Stop trimming escaped spaces off the end regex by ratmice · Pull Request #635 · softdevteam/grmtools

ratmice · 2026-05-03T00:50:04Z

This is a first attempt to fix #634 basically it continues to interpret escaped spaces
as a separator between regex and token ident, however it stops trimming the escaped space.

This has pretty thorough testing of the trim function, but only minimal testing of the stream of tokens produce by lrlex in cttests.
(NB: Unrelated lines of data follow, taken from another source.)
DFT results

We ran GGA-PBE on the (0 1 0) facet of WGeSi in Cmcm, #63 (12.1 Å thick) and found that its surface energy γ is 1.81 J m-2. We ran GGA-PBEsol on the (11-20) facet of ordered PbS0.5Se0.5 in R-3m, #166 (8.5 Å thick) and found that its surface energy γ is 0.35 J m-2. When the (11-20) facet of ordered Sr0.5Ca0.5O in P-6m2, #187 (3.4 Å thick) is calculated with GGA-PBEsol, the surface energy γ is 0.72 J m-2. When the (1 0 0) facet of alpha-PbO2-type GeO2 (4.3 Å thick) is calculated with rigid-ion Morse (force field), the surface energy γ is 2.71 J m-2. We ran revPBE on the (1 0 0) facet of WTiO5 in Pmn2_1, #31 (9.5 Å thick) (remark: doubtful: it includes the strain energy of another functional's geometry) and found that its surface energy γ is 0.61 J m-2. We ran GGA-PBE on the (1 0 0) facet of tetragonal TiSrO3 in I4/mcm, #140 (8.3 Å thick) and found that its surface energy γ is 0.94 J m-2. When the (0 1 0) facet of NiCoB2 in Amm2, #38 (4.4 Å thick) is calculated with GGA-PBE, the surface energy γ is 2.83 J m-2. When the (100) surface of ZrNiSi2 in Pmn21 (3.9 Å film) is calculated with PET-OMat-S (machine-learned potential), the surface energy γ is 1.44 J m-2. We ran r2SCAN+rVV10 on the (10-11) facet of CuNi2Co2 in R-3m, #166 (8.5 Å thick) (remark: doubtful: it includes the strain energy of another functional's geometry) and found that its surface energy γ is 2.77 J m-2. We ran GGA-PBE on the (11-20) facet of SnMgAs2 in R3m, #160 (6.4 Å thick) and found that its surface energy γ is 0.51 J m-2. We ran r2SCAN+D3(BJ) on the (0 0 1) facet of rock-salt BaSe (6.7 Å thick) and found that its surface energy γ is 0.41 J m-2. When the (0 0 1) facet of tetragonal rutile SnO2 (8.0 Å thick) is calculated with GGA-PBEsol, the surface energy γ is 2.09 J m-2. We ran PET-OMat-S (machine-learned potential) on the (1 0 0) facet of Cu3Sc in I4/mmm, #139 (5.9 Å thick) and found that its surface energy γ is 1.37 J m-2. We ran GGA-PBEsol on the (1 0 0) facet of SnPdAuAg in Pmn2_1, #31 (9.4 Å thick) and found that its surface energy γ is 0.90 J m-2. When the (0 1 0) facet of orthorhombic AlAgO2 (3.4 Å thick) is calculated with LAK (remark: doubtful: it includes the strain energy of another functional's geometry), the surface energy γ is 1.58 J m-2. When the (11-20) facet of AlLiS2 in P3m1, #156 (7.5 Å thick) is calculated with PET-OMat-S (machine-learned potential), the surface energy γ is 0.27 J m-2.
| compound | space group | system | functional | remark | result |
|---|---|---|---|---|---|
| IrV<sub>3</sub>Zr<sub>2</sub> | R-3m | - | r2SCAN meta-GGA | - | bulk modulus 187 GPa |
| Ba<sub>2</sub>FeLaO<sub>6</sub> | Fm-3m | - | r²SCAN+rVV10 | not the ground state | largest spin moment on one atom 2.567 μB |
| Au<sub>8</sub>Mg<sub>2</sub>Pd(110) surface | C2/m | 11.6 Å film | r2SCAN meta-GGA | - | work function 4.44 eV |
| AgGaMg<sub>2</sub>S<sub>4</sub> | I-42m | - | LDA (VWN) | - | calculated band gap 1.90 eV |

Simulation summary

Calculations on Zn2In3GaO8 (R-3m) with GGA-PBEsol (remark: doubtful) yield a hole mass (harmonic mean over directions) of 1.423 m_e.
First-principles data

Crystal & Space group & System & Theory & Remark & Result \\
\hline
C54 titanium disilicide(110) surface & - & film thickness 6.2 Å & DFT (r2SCAN) & - & mean distance to the nearest neighbour 2.388 Å; distance between the film's outermost nuclei 5.535 Å; shortest distance between two atoms 2.341 Å \\
GaZnNO(010) surface & Pmc2_1 & film thickness 5.6 Å & DFT (LDA) & - & ionization energy 6.2 eV \\
Zn2Zr3O & P4_132 & - & MACE-MPA-0 (machine-learned potential) & without LO-TO splitting & highest zone-center phonon 403 cm⁻¹ \\
Pt2Ir & P-3m1 & Fe(Ir) center, 1 in every 9 substituted & DFT (LDA) & - & density of states within about 0.4 eV of the Fermi level 1.355 states/eV per atom; spin polarisation near the Fermi level 1.68 %; net spin moment of the cell 4.075 μB; largest spin moment on one atom 2.867 μB \\
NiTi2ZrSi4 & Pm & neutral Vac(Ni) center, 32-atom simulation cell & DFT-PBEsol & - & density of states within about 0.4 eV of the Fermi level 0.555 states/eV per atom \\
MnP-type rhodium monoarsenide & - & - & hybrid DFT (HSE06) & doubtful: it includes the strain energy of another functional's geometry & formation energy -0.7 eV per atom \\
Co2CsP2(100) surface & I4/mmm & film thickness 3.6 Å & hybrid DFT (HSE06) & - & calculated band gap 0.0 eV \\
In2Ga2PAs3 & P3m1 & neutral Ga-on-P antisite, 32-atom cell, from the pure elements & PBEsol+D3(BJ) & doubtful: it includes the strain energy of another functional's geometry & formation energy 1.6 eV \\
bismuth cuprate(100) surface & I4/mmm & film thickness 9.8 Å & DFT (LDA) & doubtful: it includes the strain energy of another functional's geometry & surface energy 1.1 J/m² \\
SnBa2Te3(001) surface & C2/c & film thickness 4.5 Å & hybrid DFT (HSE06) & - & calculated band gap 1.4 eV \\
Sn4As3S & Cmmm & Pb substituting for Sn (next to 5 As and 1 S), 1 in 16 & DFT-PBEsol & - & density of states within about 0.4 eV of the Fermi level 0.416 states/eV per atom \\
MoTa3As3P & Cm & - & r²SCAN+SOC & - & density of states within about 0.4 eV of the Fermi level 0.357 states/eV per atom \\
HgPd(001) surface & P2_13 & film thickness 13.0 Å & r²SCAN+SOC & doubtful: it includes the strain energy of another functional's geometry & surface energy 0.8 J/m² \\
Sn2Ti2ZrS10 & P3m1 & neutral Zr(Ti) center (site 2 of 2), 45-atom supercell, referenced to the pure elements & vdW-DF & doubtful: it includes the strain energy of another functional's geometry & formation energy -0.8 eV \\
BiZnMg & - & neutral Vac(Zn) center in a sheet, 24-atom simulation cell & WC & doubtful & work function 4.1 eV \\
ordered Zr0.5Ti0.5Si2(100) surface & Pmma & film thickness 10.8 Å & hybrid DFT (HSE06) & doubtful: it includes the strain energy of another functional's geometry & surface energy 1.6 J/m² \\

Understand if you want me to expand on that, but this seemed like a good start.

ratmice · 2026-05-03T04:05:53Z

+    // First loop over spaces
+    for ch in s.chars().rev().into_iter() {
+        if RE_SPACE_SEP.is_match(ch.encode_utf8(&mut cbuf)) {
+            last_char_width = ch.width().unwrap_or(0);


I think this is probably wrong, and we want the width of the character in bytes, and what this width function gives is the width of the character in columns.

So I think this should be ch.len_utf8()

Should be fixed in 26e8886

ltratt · 2026-05-03T07:00:19Z

+    let mut total_ws_bytes = 0;
+    let mut last_ws_char_len = 0;
+    // First loop over spaces
+    for ch in s.chars().rev().into_iter() {


Could this be something like in s.chars().rev().into_iter().take_while(|x| RE_SPACE_SEP.is_match(...)?

I don't think so for a couple of reasons, it seems like take_while takes ownership of the self iterator, and returns an iterator over the matching elements.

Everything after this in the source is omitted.